We prove $i^*\omega=\sigma$ by evaluating both forms on arbitrary tangent vectors. Fix $p=(x,y,z)\in S^2$ and $u,v\in T_pS^2$. Since $p$ lies on the unit sphere,
\begin{align*}
(x^2+y^2+z^2)^{3/2}=1.
\end{align*}
Thus the denominator in $\omega_p$ disappears on $S^2$. By the definition of pullback,
\begin{align*}
(i^*\omega)_p(u,v)
=
\omega_p(di_p(u),di_p(v)).
\end{align*}
The differential $di_p:T_pS^2\to T_p\mathbb{R}^3\cong\mathbb{R}^3$ is the inclusion of the tangent plane, so we may write this as $\omega_p(u,v)$. Expanding the $2$-form gives
\begin{align*}
(i^*\omega)_p(u,v)
&=
x\,(dy\wedge dz)_p(u,v)
+
y\,(dz\wedge dx)_p(u,v)
+
z\,(dx\wedge dy)_p(u,v).
\end{align*}
This is precisely the [cofactor expansion](/theorems/398) of the determinant of the matrix with columns $p,u,v$, hence
\begin{align*}
(i^*\omega)_p(u,v)=\det(p,u,v)=\sigma_p(u,v).
\end{align*}
Since $p,u,v$ were arbitrary, $i^*\omega=\sigma$ on all of $S^2$.
[/guided]
[/step]
[step:Use the nonzero spherical integral to rule out exactness]
Let $\mathcal{H}^2$ denote the $2$-dimensional [Hausdorff measure](/page/Hausdorff%20Measure) on $S^2$, and let $\mu_{S^2}$ denote the oriented surface measure determined by the outward orientation and the area form $\sigma$. Thus a top-degree form $\tau\in\Omega^2(S^2)$ is integrated by writing $\tau=h\sigma$ for the unique smooth function $h:S^2\to\mathbb{R}$ and setting
\begin{align*}
\int_{S^2} \tau\,d\mu_{S^2}
:=
\int_{S^2} h\,d\mathcal{H}^2.
\end{align*}
Since $i^*\omega=\sigma$ and $\sigma$ is the oriented area form on the unit sphere, the representing function is $h=1$, so
\begin{align*}
\int_{S^2} i^*\omega\,d\mu_{S^2}
=
\int_{S^2} 1\,d\mathcal{H}^2
=
\mathcal{H}^2(S^2)
=
4\pi.
\end{align*}
Suppose, for contradiction, that there exists a smooth $1$-form $\eta\in\Omega^1(\mathbb{R}^3_0)$ such that $\omega=d\eta$. Pullback commutes with exterior differentiation, so
\begin{align*}
i^*\omega
=
i^*(d\eta)
=
d(i^*\eta).
\end{align*}
The form $i^*\eta$ is a smooth $1$-form on the compact oriented manifold $S^2$, and $\partial S^2=\varnothing$. By Stokes' theorem for compact oriented manifolds with boundary (citing a result not yet in the wiki: Stokes' theorem),
\begin{align*}
\int_{S^2} i^*\omega\,d\mu_{S^2}
=
\int_{S^2} d(i^*\eta)\,d\mu_{S^2}
=
\int_{\partial S^2} i^*\eta\,d\mu_{\partial S^2}
=
0,
\end{align*}
where $\mu_{\partial S^2}$ denotes the boundary orientation measure, and the last equality holds because $\partial S^2=\varnothing$. This contradicts $\int_{S^2} i^*\omega\,d\mu_{S^2}=4\pi$. Therefore no smooth $1$-form $\eta\in\Omega^1(\mathbb{R}^3_0)$ satisfies $\omega=d\eta$, and $\omega$ is not exact.
[guided]
The obstruction to exactness is detected by integrating over the unit sphere.
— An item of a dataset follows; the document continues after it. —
Simulation summary

Calculations on one Cr atom adsorbed on suspended graphene with an SW(55-77) defect (at the site where it adsorbs) with r2SCAN+rVV10 (remark: this method missed its lab check; the atom heals the defect) yield a distance from the sheet's mid-plane of 2.37 Å. Calculations on Si-terminated TiSi(210) (lattice constants b < c < a) with adsorbed SiBr<sub>2</sub>I<sub>2</sub> with rev-vdW-DF2 (remark: an adsorbate has partly split; some starts fell apart, so it may be short-lived) yield a shortest bond from adsorbate Si to surface Si of 2.47 Å, a shortest bond from adsorbate Br to surface Ti of 2.64 Å, a shortest bond from adsorbate I to surface Ti of 2.89 Å, a shortest bond from adsorbate I to surface Si of 3.12 Å, a longest Br-Si bond length within the adsorbate of 2.45 Å and a longest Si-I bond length within the adsorbate of 3.01 Å. Calculations on the reaction [C3H7O]* + HfCp(NMe2)3 → NMe2* + [C3H7O]Hf(C5H5)(NMe2)2 (HfCp(NMe2)3 = (cyclopentadienyl)tris(dimethylamido)hafnium) at a full inhibitor layer of isopropanol (bound by iPrOH → C3H7O* + ½ H2; 3.8 per nm²) on Ru(0001) (clean surface) (simulation cell cross-section 1.57 nm²) with r2SCAN+rVV10 (remark: not checked against measurements) yield a reaction energy (from the separated reactants to the adsorbed products) of -0.86 eV. With HSE, we obtain for polar orthorhombic (Pca21) HfO<sub>2</sub> with N on 6.25% of the anion sites and compensating vacancies on 3.12% of the O sites (Hf<sub>32</sub>O<sub>58</sub>N<sub>4</sub> supercell, cell shape and volume relaxed to zero stress) a mean static permittivity (at fixed strain) of 23.7, a static permittivity along the long axis a (at fixed strain) of 19.6, a static permittivity along b (at fixed strain) of 24.3 and a static permittivity along the polar axis c (at fixed strain) of 27.2. Calculations on the reaction Ti(HN(CH3)2)Cp(NH)* → TiCp(NH)* + HN(CH3)2* on N/Ti-terminated TiN(100) with rev-vdW-DF2 (remark: this method missed its lab check; no saddle, as the path falls straight to the products) yield an energy of the proposed path's top above the adsorbed reactant of 0.36 eV. With PBE0-D3(BJ)//ωB97X-D3(BJ), we obtain for the gas-phase dissociation NHMe → NMe + H (parent molecule: methylaminyl radical) (remark: not checked against measurements) a bond dissociation energy at 0 K of 3.50 eV. Calculations on a two-atom system of uncharged Cr and Hg in free space (most stable electronic state found) with scalar-relativistic r2SCAN yield an energy of the next electron configuration found above the lowest (1.2 Å apart) of 0.07 eV, an energy of the next electron configuration found above the lowest (1.3 Å apart) of 0.15 eV, an energy of the next electron configuration found above the lowest (1.4 Å apart) of 0.71 eV, an energy of the next electron configuration found above the lowest (1.5 Å apart) of 0.19 eV, an energy of the next electron configuration found above the lowest (1.6 Å apart) of 0.18 eV and an energy of the next electron configuration found above the lowest (1.8 Å apart) of 0.91 eV. With a collision-limit estimate on r2SCAN-D4//PBE0-D3(BJ), we obtain for the gas-phase reaction AlMe(NMe2)2 → AlMe(NMe2) + NMe2 (remark: not checked against measurements) a log10 of an upper bound on the high-pressure rate constant in s⁻¹ (200 °C) of -19.0, a log10 of an upper bound on the high-pressure rate constant in s⁻¹ (300 °C) of -12.3 and a log10 of an upper bound on the high-pressure rate constant in s⁻¹ (400 °C) of -7.6. With r²SCAN, we obtain for an O atom (bonded to 1 In, 1 Ga and 2 Zn; 2.69 Å from the defect) at an O vacancy holding two H (charge +2; as one H on metal and a hydroxyl; the missing O was bonded to 1 In and 2 Ga; nearest metals Ga at 1.7 Å, In at 2.2 Å, Ga at 2.5 Å, Zn at 3.0 Å and Ga at 3.5 Å) in amorphous InGaZnO4 of low density (5.53 g/cm³) (remark: not checked against measurements; a learned potential made the glass; without the cell's charged background, about 0.2 eV higher per unit of positive charge; with the core hole its sign may differ) an initial-state O 1s binding-energy shift (relative to its element's mean in the defect-free film) of 0.52 eV and an initial-state O 1s binding-energy shift (relative to the same atom without the defect) of 0.24 eV. With r2SCAN-D4//ωB97X-D3(BJ), we obtain for the dissociation of gaseous Pt(CO)<sub>4</sub> into Pt(CO)<sub>3</sub> and CO (remark: not checked against measurements) a bond dissociation energy at 0 K of 0.82 eV. With rev-vdW-DF2, we obtain for CH<sub>3</sub>NCH<sub>2</sub>/HfN(100) with mixed Hf/N termination (remark: this method missed its lab check on binding energies; the program warned about an electronic state) a harmonic free energy of adsorption at 10 Pa (200 °C) of -0.72 eV, a harmonic free energy of adsorption at 10 Pa (300 °C) of -0.46 eV and a harmonic free energy of adsorption at 10 Pa (400 °C) of -0.21 eV. With dielectric-dependent range-separated hybrid r2SCAN, we obtain for Na on B's site in free-standing monolayer h-BN (remark: the conduction band edge is a weakly bound state; such values missed their lab check) a transition level below conduction band (+1/0) of 6.43 eV, a transition level below conduction band (0/-1) of 3.13 eV and a transition level below conduction band (-1/-2) of 0.96 eV. Calculations on cubic (B1) Al<sub>0.67</sub>Sc<sub>0.33</sub>N with 4.17% cation-site Ca and 4.17% anion-site O substitution (unstressed, disorder represented by a single Al<sub>30</sub>Sc<sub>16</sub>Ca<sub>2</sub>N<sub>46</sub>O<sub>2</sub> quasirandom cell) with r²SCAN (remark: not checked against measurements) yield a lattice constant a of 4.257 Å. With transition-state theory on optB88-vdW//r2SCAN+rVV10, we obtain for the reaction HfCl4 → HfCl3* + Cl* at a full inhibitor layer of (dimethylamino)trimethylsilane (bound by SiMe3(NMe2) → SiC5H14N* + ½ H2; 2.0 per nm²), less one molecule per cell, on W(110) (clean surface) (1.48 nm² supercell, gas pressure 10 Pa) (remark: not checked against measurements; with estimated vibrations) a Arrhenius activation energy of the reaction from the adsorbed state (250 °C) of 0.32 eV, a log10 of the rate constant of the reaction from the adsorbed state in s⁻¹ (250 °C) of 10.0, a log10 of the reverse rate constant in s⁻¹ (250 °C) of 12.1 and a log10 of the forward rate per site in s⁻¹, ignoring the reverse reaction (250 °C) of 4.1. Calculations on the gas-phase reaction AlBrI2 → AlBrI + I with optB88-vdW//PBE0-D3(BJ) (remark: not checked against measurements) yield a reaction enthalpy at 298 K of 301.1 kJ/mol. With LC-ωPBE-D3(BJ)/SMD//B3LYP-D4, we obtain for Si-Si bond oxidation in an aqueous medium with HO<sub>2</sub>⁻ as the oxidant (silicon represented by a SiHF<sub>2</sub>-SiH<sub>3</sub> cluster) (multistep oxidation in 1 M etchant with 3 extra explicit solvent waters) (remark: this method missed its lab check; the vibrations don't confirm a saddle) a Gibbs energy of the third transition state relative to the separated reactants (Si-O forms and Si-O breaks, 25 °C) of 20.1 kJ/mol. With DD-PBE0 on HSE06 geometries, we obtain for the vacancy–Al complex (v<sub>O</sub>–Al<sub>Ti</sub>) in rutile O<sub>2</sub>Ti [P4<sub>2</sub>/mnm] (charge 0, spin 1/2, about C1 symmetry, nucleus: O with 3 Ti at 1.87 to 2.01 Å, 2.01 Å from the atom with the most spin) an isotropic ¹⁷O hyperfine coupling a of 6.59 MHz, an axial ¹⁷O hyperfine coupling b (A∥ = a + 2b) of -3.62 MHz, a quadrupole coupling eQVzz/h of ¹⁷O of 1.06 MHz and a net spin on the atom (in its Voronoi cell) of 0.019 electrons. Calculations on P21/c-phase ZrO<sub>2</sub> doped with scandium (6.25% of cations), with oxygen vacancies on 1.56% of oxygen sites for charge compensation and on another 1.56% without compensation (unstressed, disorder represented by a single Zr<sub>30</sub>Sc<sub>2</sub>O<sub>62</sub> quasirandom cell) with LDA (remark: not checked against measurements) yield a shortest edge of the pseudocubic cell of 5.088 Å, a middle edge of the pseudocubic cell of 5.170 Å and a longest edge of the pseudocubic cell of 5.233 Å. With RPBE//r2SCAN+rVV10, we obtain for the etch step COF2(g) → COF (on 1 O and 1 Ti) + F (on 1 Ti) (COF2 breaking its C-F bond) on clean TiO<sub>2</sub>-terminated (001) surface of tetragonal SrTiO<sub>3</sub> (1.21 nm^2 surface supercell) (remark: not checked against measurements) a reaction energy (from the separated reactants to the product) of -2.01 eV. With CCSD(T)//PBE0-D3(BJ), we obtain for the gas-phase reaction ZrCl3(StBu) → ZrCl3(SH) + Me2C=CH2 (remark: not checked against measurements) an activation enthalpy at 298 K (one step) of 170.4 kJ/mol. Calculations on Ta_i at the Lomer dislocation in Si [Fd-3m] (Burgers vector 1/2⟨110⟩, line along ⟨110⟩, glide plane (001), core structure: 5/7 ring, one defect per 15.4 Å of line) with dielectric-dependent r2SCAN hybrid on r2SCAN geometries (remark: the same calculation in r2SCAN missed its lab check; the crystal between the cell's cores is strongly sheared) yield a binding energy to the dislocation (positive if they attract, Fermi level at mid-gap, charge -1 at the core and 0 in the bulk) of 1.42 eV. With rev-vdW-DF2//r2SCAN+rVV10, we obtain for the reaction C (adatom) + Si (top layer) → C (top layer) + Si (adatom) (an adatom's exchange into the top layer) on 2×1-reconstructed clean Si(001) surface at −3.0% biaxial in-plane strain (periodic surface cell, 2.22 nm²) (remark: not checked against measurements) a reaction energy of -0.56 eV. With B3LYP-D4/C-PCM, we obtain for the first transition state in the aqueous cleavage of the Ge-Ge bond of Ge(OH)3-GeH3 (a cluster model of germanium) by HF (3 further explicit waters, etchant at 1 mol/L, associative path; at this point: Ge-F forms and H transfer) a Ge-Ge distance (bond to the leaving group) of 2.430 Å, a magnitude of the imaginary frequency of 127 cm-1, a Ge-F distance (forming bond) of 2.371 Å and an angle between the forming bond and the bond to the leaving group of 76 degrees. Calculations on Ge(OMe)4 adsorbed on α-cristobalite SiO2(101) with 4.9 single silanols per nm² (adsorbed without dissociation, 0.61/nm²) with ωB97M-V//r2SCAN+rVV10 (remark: the same calculation in r2SCAN+rVV10 missed its lab check) yield an adsorption energy (negative if bound) of -1.14 eV.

Let $\mathcal{H}^2$ denote the $2$-dimensional Hausdorff measure on $S^2$, and let $\mu_{S^2}$ denote the oriented surface measure determined by the outward orientation and the area form $\sigma$. Concretely, if $\tau\in\Omega^2(S^2)$ is written as $\tau=h\sigma$ for the unique smooth function $h:S^2\to\mathbb{R}$, then
\begin{align*}
\int_{S^2} \tau\,d\mu_{S^2}
:=
\int_{S^2} h\,d\mathcal{H}^2.
\end{align*}
From the previous step, the pullback of $\omega$ to $S^2$ is the oriented area form $\sigma$. Therefore $i^*\omega=1\cdot\sigma$, and hence
\begin{align*}
\int_{S^2} i^*\omega\,d\mu_{S^2}
=
\int_{S^2} 1\,d\mathcal{H}^2
=
\mathcal{H}^2(S^2)
=
4\pi.
\end{align*}
Now assume, toward a contradiction, that $\omega$ is exact on $\mathbb{R}^3_0$. This means there is a smooth $1$-form $\eta\in\Omega^1(\mathbb{R}^3_0)$ such that
\begin{align*}
\omega=d\eta.
\end{align*}
Pulling back along the inclusion $i:S^2\to\mathbb{R}^3_0$ gives
\begin{align*}
i^*\omega
=
i^*(d\eta).
\end{align*}
Pullback commutes with exterior differentiation, so
\begin{align*}
i^*(d\eta)=d(i^*\eta).
\end{align*}
Thus the restricted $2$-form $i^*\omega$ would be exact on $S^2$:
\begin{align*}
i^*\omega=d(i^*\eta).
\end{align*}
We now apply Stokes' theorem for compact oriented manifolds with boundary (citing a result not yet in the wiki: Stokes' theorem). Its hypotheses are satisfied: $S^2$ is a compact oriented smooth manifold, $i^*\eta$ is a smooth $1$-form on $S^2$, and the boundary of the closed manifold $S^2$ is empty. Therefore
\begin{align*}
\int_{S^2} d(i^*\eta)\,d\mu_{S^2}
=
\int_{\partial S^2} i^*\eta\,d\mu_{\partial S^2}
=
0,
\end{align*}
where $\mu_{\partial S^2}$ denotes the boundary orientation measure, and the last equality holds because $\partial S^2=\varnothing$. Combining this with $i^*\omega=d(i^*\eta)$ gives
\begin{align*}
\int_{S^2} i^*\omega\,d\mu_{S^2}=0.
\end{align*}
This contradicts the already computed value
\begin{align*}
\int_{S^2} i^*\omega\,d\mu_{S^2}=4\pi.
\end{align*}
The contradiction proves that $\omega$ is not exact on $\mathbb{R}^3_0$.
[/guided]
[/step]